Christian Kästner edited this page Apr 17, 2016 · 4 revisions

Control flow with exceptions and unconditional jumps

The method is entered with a context that is assumed a baseline for the method. The context can never get broader than this within this method. Complications can arise in cases where parts of the method are executed in more narrow contexts.

Only the following three cases may modify the context for following blocks:

  • If/switch instructions depending on variational values
  • INVOKE* instructions throwing a VException
  • A statement is the jump target from multiple sources with potentially different contexts (cfg merge)

There are many more instructions that cause control-flow jumps, including ATHROW, GOTO, and all kinds of operations that throw exceptions (including non-VException exceptions in INVOKE* instructions). That is the block structure is usually smaller than the number of blocks that can have different contexts. Therefore, we also don't need so many context variables; in fact multiple blocks can share a single variable. We only need to make sure that we have executed all blocks in the end that still have satisfiable conditions.

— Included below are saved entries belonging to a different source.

First-principles data

tungsten nickel silicide (WNiSi) in No. 62, (001) face, slab thickness = 3.5 Å
functional: r2SCAN meta-GGA
surface energy γ: 2.51 J m-2

Au2Al intermetallic in No. 141, (001) face, slab thickness = 17.1 Å
functional: PET-OMAD-S (machine-learned potential)
surface energy γ: 0.71 J m-2

beryllium zinc telluride (BeZnTe2) in No. 122, (110) face, slab thickness = 6.2 Å
functional: r2SCAN meta-GGA
surface energy γ: 0.39 J m-2

cadmium tin selenide (CdSn4Se5) in No. 139, (110) face, slab thickness = 11.8 Å
functional: SCAN+rVV10
remark: doubtful: it includes the strain energy of another functional's geometry
surface energy γ: 0.22 J m-2

chromium monosilicide (CrSi) in No. 129, (101) face, slab thickness = 10.3 Å
functional: HISS
remark: doubtful: it includes the strain energy of another functional's geometry
surface energy γ: 3.22 J m-2

zirconium diphosphate (ZrP2O7) in No. 58, (001) face, slab thickness = 8.2 Å
functional: DFT (PBEsol)
surface energy γ: 1.25 J m-2

Zn3Cd2S2Te3(11-20) in No. 160, slab thickness = 8.4 Å
functional: vdW-DF-cx
remark: doubtful: it includes the strain energy of another functional's geometry
surface energy γ: 0.37 J m-2

Ca3Ag2 in P4/mbm, (100) surface, 16.0 Å film
functional: PET-OMAD-S (machine-learned potential)
surface energy γ: 0.65 J m-2

cobalt aluminum boride (Co3Al2B2) in No. 65, (100) face, slab thickness = 7.3 Å
functional: vdW-DF-C09
remark: doubtful: it includes the strain energy of another functional's geometry
surface energy γ: 3.24 J m-2

YMoN3 in Ama2, (100) surface, 11.2 Å film
functional: DFT (PBEsol)
surface energy γ: 1.34 J m-2

Sr2Ag2PBi(11-20) in No. 156, slab thickness = 6.9 Å
functional: N12
remark: doubtful: it includes the strain energy of another functional's geometry
surface energy γ: 0.45 J m-2

Zr2ZnN in Cmcm, (001) surface, 8.8 Å film
functional: r2SCAN+SOC
remark: doubtful: it includes the strain energy of another functional's geometry
surface energy γ: 1.71 J m-2

thallium(I) fluoride (TlF) in No. 59, (010) face, slab thickness = 13.3 Å
functional: HSE06 hybrid DFT
surface energy γ: 0.12 J m-2

strontium lanthanum copper telluride (SrLaCuTe3) in No. 11, (010) face, slab thickness = 8.7 Å
functional: WC
remark: doubtful: it includes the strain energy of another functional's geometry
surface energy γ: 0.60 J m-2

nickel platinum fluoride (Ni2PtF8) in No. 12, (100) face, slab thickness = 9.2 Å
functional: DFT (PBEsol)
remark: not the ground state
surface energy γ: 0.51 J m-2

Pd2La2SiAs(11-20) in No. 187, slab thickness = 8.6 Å
functional: r2SCAN+SOC
remark: doubtful: it includes the strain energy of another functional's geometry
surface energy γ: 1.30 J m-2

SrLa2 intermetallic in No. 164, (10-11) face, slab thickness = 12.4 Å
functional: HSE06 hybrid DFT
remark: doubtful: it includes the strain energy of another functional's geometry
surface energy γ: 0.60 J m-2

manganese(II) carbonate (MnCO3) in No. 13, (001) face, slab thickness = 11.6 Å
functional: HSE06 hybrid DFT
remark: not the ground state
surface energy γ: 0.41 J m-2

barium metatantalate (BaTa2O6) in No. 12, (010) face, slab thickness = 7.8 Å
functional: r2SCAN+D3(BJ)-ATM
surface energy γ: 0.92 J m-2

B31 nickel monosilicide(001), slab thickness = 13.8 Å
functional: DFT-LDA
remark: doubtful: it includes the strain energy of another functional's geometry
surface energy γ: 2.29 J m-2

CoPdNi intermetallic in No. 12, (100) face, slab thickness = 15.9 Å
functional: DFT (PBEsol)
surface energy γ: 2.08 J m-2

CoIn2 intermetallic in No. 70, (100) face, slab thickness = 5.2 Å
functional: DFT (PBEsol)
surface energy γ: 1.04 J m-2

strontium scandium antimonide (SrScSb) in No. 129, (100) face, slab thickness = 9.0 Å
functional: r2SCAN+SOC
remark: doubtful: it includes the strain energy of another functional's geometry
surface energy γ: 0.81 J m-2

MgSc2Ir in P4/mmm, (110) surface, 4.4 Å film
functional: r2SCAN+SOC
surface energy γ: 1.16 J m-2

MgCd3Te4 in Cm, (010) surface, 6.9 Å film
functional: DFT (PBEsol)
surface energy γ: 0.28 J m-2

Ba2CuZn intermetallic in No. 38, (110) face, slab thickness = 9.8 Å
functional: DFT-LDA
remark: doubtful: it includes the strain energy of another functional's geometry
surface energy γ: 0.81 J m-2

TiV2C2 in R-3m, (11-20) surface, 5.9 Å film
functional: r2SCAN meta-GGA
surface energy γ: 3.44 J m-2

yttrium scandium indium nitride (YScInN3) in No. 129, (100) face, slab thickness = 5.0 Å
functional: DFT (PBEsol)
surface energy γ: 2.38 J m-2

Ta3Cr intermetallic in No. 123, (110) face, slab thickness = 8.9 Å
functional: DFT (PBEsol)
surface energy γ: 2.70 J m-2

vanadium molybdenum silicide (V3Mo3Si2) in No. 155, (10-10) face, slab thickness = 9.7 Å
functional: HSE12s
remark: doubtful: it includes the strain energy of another functional's geometry
surface energy γ: 3.13 J m-2

FeCo2Ni2 intermetallic in No. 160, (11-20) face, slab thickness = 3.7 Å
functional: DFT-LDA
remark: doubtful: it includes the strain energy of another functional's geometry
surface energy γ: 3.26 J m-2

La8AgSn2 intermetallic in No. 12, (010) face, slab thickness = 8.0 Å
functional: r2SCAN+rVV10
surface energy γ: 0.90 J m-2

The challenge is now to mix variational jumps with nonvariational jumps and exceptions.

VBlocks

We introduce the concept of a VBlock that may consist of multiple blocks. A VBlock has a context, a single entry point (i.e., a unique first instruction), and potentially multiple last blocks. There may be multiple control-flow decisions between the blocks within a VBlock, but none of them may modify the context of the execution. That is, they either must be GOTO or ATHROW instructions or IF instructions on plain values. A block context variable is associated with each VBlock.

Every last block within a VBlock must jump to the next VBlock after updating the current and next VBlock's conditions. If a block ends with a variational decision between two VBlocks, it must update their conditions and jump to the one further back (see block-ordering below). If the next VBlock starts immediately after the current instruction, no jump is necessary, otherwise, we jump to the next VBlock.

The first instruction of a VBlock determines whether the VBlock can be skipped.

Within a VBlock, we can leave elements on the stack between blocks. Only for jumps between VBlocks we need to store extra stack values in variables (see balanced stack).

We need to perform a dataflow analysis to determine which blocks can be grouped into a VBlock.

Exception handlers

Exception handlers are special blocks, called EBlocks. An EBlock can consist of multiple blocks and can have only a single entry point, just as VBlocks. An EBlock always starts with an exception value on the stack.

An EBlock has a condition variable that is not managed by the general control flow mechanism. At the beginning of each VBlock that has any blocks for which the EBlock is an exception handler, the EBlock's condition variable is initialized to the VBlock's condition. That means if an exception occurs, the EBlock's condition is already correctly initialized and always has a satisfiable condition.

To simulate throwing an exception under a restricted condition (when handling VPartialException and VException from a method call), we create a new VBlock for the possible targets. The VBlock (which is part of the normal control flow and checked for satisfiable conditions) will load the exception from a special variable, set the corresponding EBlock's condition variable to the current condition and jump to the EBlock.

Notes

Both variational if instructions and INVOKE instructions can only happen at the end of a VBlock. Variational INVOKE instructions cannot occur with any elements remaining on the stack.